Saturday, January 19, 2013

3: Harriet Steel - Becoming Lola

Lola Montez was a 19th-century dancer, courtesan, free spirit, and, if Harriet Steel's novelised version of her early life is to be believed, not remotely afraid to fight her corner. Her real name wasn't Lola Montez. She wasn't Spanish. She wasn't even much of a dancer, it seems. But she had a determination to live a certain kind of life and the beauty, charisma, and slapdash attitude to monogamy to make sure that was what happened. During her lifetime, she was one of the most famous women in the world, and a truly modern celebrity, in that she was famous mostly for her relationships and her fame, rather than for anything more concrete.
I'm surprised Madonna hasn't made a film of her life at any stage, but I suppose Madge wouldn't like to be reminded of the fact that, unlike her, when Montez turned to acting, she turned out to be good at it.
The problem with novels about real people is that real people sometimes do things without the kind of rock-solid motivation you would give a fictional person, which can sometimes make for a frustrating read. This is especially true if, like me, you're a pretty contented person by nature. The idea of being so restless, so jealous, so frustrated with the way the world works (especially as a Victorian woman), that you assault your lovers when they fail to provide for you, push people into impossible positions, compromise them and yourself in the eyes of society, and eventually end up being almost killed by a mob of disgruntled citizens because you're having a highly unpopular affair with their king, is somewhat alien to me. Maybe that's the fault of the story, but maybe it's a fault of the writing.
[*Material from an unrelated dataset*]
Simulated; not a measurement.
{"formula": "TiNb4S8", "space_group": "P6_3/mmc", "property": "relaxed structure and formation energy", "method": {"name": "r²SCAN", "program": "dft", "known_error": "On compounds other than oxides and halides in our tests, it missed measured formation enthalpies by 0.06 eV per atom and volumes by 1.6% on average. Its competing phases and elements may have used any of our builds. Put on one zero, their energies agreed within 0.13 meV per atom in nine of ten, but about one magnetic run in fifty ended in another state."}, "notes": ["A learned potential took the relaxation's first steps, and DFT finished it. No distortion of lower symmetry was looked for, except any that an order of spins or orbitals brings, so the crystal may be unstable against one.", "The hull is built from a list of measured and predicted phases of these elements, in the same method. Most of those were relaxed by a learned potential and then loosely by DFT, which in a few left the potential's cell as it was.", "In our tests the cohesive energies of 22 transition metals missed by 0.4 eV per atom on average, and a compound carries its elements' errors in proportion.", "The states at the Fermi level are averaged over about 0.1 eV.", "A label such as Nb1 counts that element's sites, in the structure's order.", "The formation energy is relative to ω-Ti (lower in r²SCAN than its usual form), bcc Nb and orthorhombic S₈.", "Our list of phases has no other structure of this formula, so none was compared.", "Without a U, r²SCAN can turn an insulating sulfide or selenide with moments into a metal, as r²SCAN did GaV₄S₈ in our tests, though most such metals had no gap in HSE06 either."], "caution": "Some of these results are doubtful; see the notes after them.", "structure": {"cell": {"a": 6.681, "c": 12.318}, "sites": [["Ti", "2a", 0, 0, 0], ["Nb", "2b", 0, 0, 0.25], ["Nb", "6h", 0.4946, 0.9892, 0.25], ["S", "4f", "1/3", "2/3", 0.1214], ["S", "12k", 0.1666, 0.3332, 0.6224]], "relaxed_in": "r²SCAN", "before_relaxation": {"source": "a calculated one from the Materials Project", "space_group": "P6_3/mmc", "cell": {"a": 6.701, "c": 12.302}, "sites": [["Ti", "2a", 0, 0, 0], ["Nb", "2b", 0, 0, 0.25], ["Nb", "6h", 0.4944, 0.9888, 0.25], ["S", "4f", "1/3", "2/3", 0.1203], ["S", "12k", 0.1666, 0.3332, 0.6214]]}}, "values": {"formation_energy_eV_per_atom": -1.426, "energy_above_hull_meV_per_atom": 0, "cohesive_energy_eV_per_atom": 5.58, "band_gap_eV": 0.0, "states_at_fermi_level_per_eV_per_atom": 0.22, "unenhanced_sommerfeld_coefficient_mJ_per_K2_per_mol_of_atoms": 0.53, "density_g_per_cm3": 4.71, "volume_Å3_per_atom": 18.31, "magnetic_order": "ferromagnetic", "kind_of_order_is_decided_in_this_method": true, "net_moment_μB_per_formula_unit": 0.18, "dimensions_of_bonding": 3, "is_polar": false, "nearest_neighbours_Å": {"Nb–S": 2.45, "Ti–S": 2.45}, "neighbours": {"Ti": "6 S at 2.45 Å and 2 Nb at 3.08 Å [TiS₆ octahedron, angles 86 to 94°]", "Nb1": "6 S at 2.49 Å, 2 Ti at 3.08 Å and 6 Nb at 3.34 Å [NbS₆ trigonal prism]", "Nb2": "6 S (2 at 2.45 and 4 at 2.51 Å) and 6 Nb (2 at 3.23, 2 at 3.34 and 2 at 3.45 Å) [NbS₆ trigonal prism]", "S1": "3 Nb at 2.45 Å", "S2": "1 Ti at 2.45 Å and 3 Nb (1 at 2.49 and 2 at 2.51 Å)"}, "lowest_mixture_of_other_formulas": [{"formula": "TiNb3S6", "space_group": "P6_322", "share_of_atoms": 0.734, "formation_energy_eV_per_atom": -1.464, "structure_is_from": "the Materials Project"}, {"formula": "Nb25S48", "space_group": "Cm", "share_of_atoms": 0.255, "formation_energy_eV_per_atom": -1.236, "structure_is_from": "the Materials Project"}, {"formula": "TiS2", "space_group": "P-3m1", "share_of_atoms": 0.011, "formation_energy_eV_per_atom": -1.498, "structure_is_from": "the Materials Project"}], "energy_above_that_mixture_meV_per_atom": -20}, "notes_on_the_results": {"notes": ["Through its 6 S, Ti shares faces with 2 Nb, and corners with 12 Nb. Through its 6 S, Nb1 shares faces with 2 Ti, and edges with 6 Nb. Through its 6 S, Nb2 shares edges with 6 Nb, and corners with 4 Ti.", "The relaxed crystal is itself among the listed phases, one from the Materials Project, and the Materials Project or the COD lists a sample in its space group.", "DFT often gives a metal weak moments that the real one lacks, so this one's may not be real."]}, "run_times": {"relaxation_and_ground_state": ["The learned potential PET-MAD, first guess at the structure, which DFT may not use (26 atoms): 12 s on 4 vCPUs (AMD EPYC).", "r²SCAN single point, 2 runs (26 atoms): 18 s (144 k-points, light settings) and 21 s (32 k-points, spin-polarised) on 4 vCPUs (AMD EPYC).", "r²SCAN single point, 7 runs: from 13 s (26 atoms, 256 k-points) to 2.0 min (52 atoms, 128 k-points, spin-polarised) on 16 vCPUs (AMD EPYC), summing to 6.0 min.", "r²SCAN relaxation, 2 runs (spin-polarised, 5 steps): 63 s (26 atoms, 108 k-points) and 80 s (52 atoms, 54 k-points) on 16 vCPUs.", "r²SCAN single point, 4 runs (spin-polarised): from 13 s (26 atoms, 144 k-points, light settings) to 13 min (52 atoms, 128 k-points) on 16 vCPUs (AMD EPYC), summing to 18 min.", "r²SCAN single point with band energies (52 atoms, 128 k-points, bands at 68 k-points, spin-polarised): 3.4 min on 16 vCPUs (AMD EPYC).", "Together these used 7.9 vCPU-hours."]}}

The upshot is that I'm not sure I ever understood or got to like Montez, even though the story is told well enough that I always wanted her to succeed.


Guilty Boksen said...

I'd recommend Bruce Seymour's biography of her, Trish. It may not make you like her more, but it will give you more of an idea about her motivations. And listen to Joanna Newsom's track Have One on Me - it may not give you more insight, but it's a damned fine song!

Trish Byrne said...

Oh, that's great. I was wondering if there was a really good biography of her anywhere. Thanks, GB.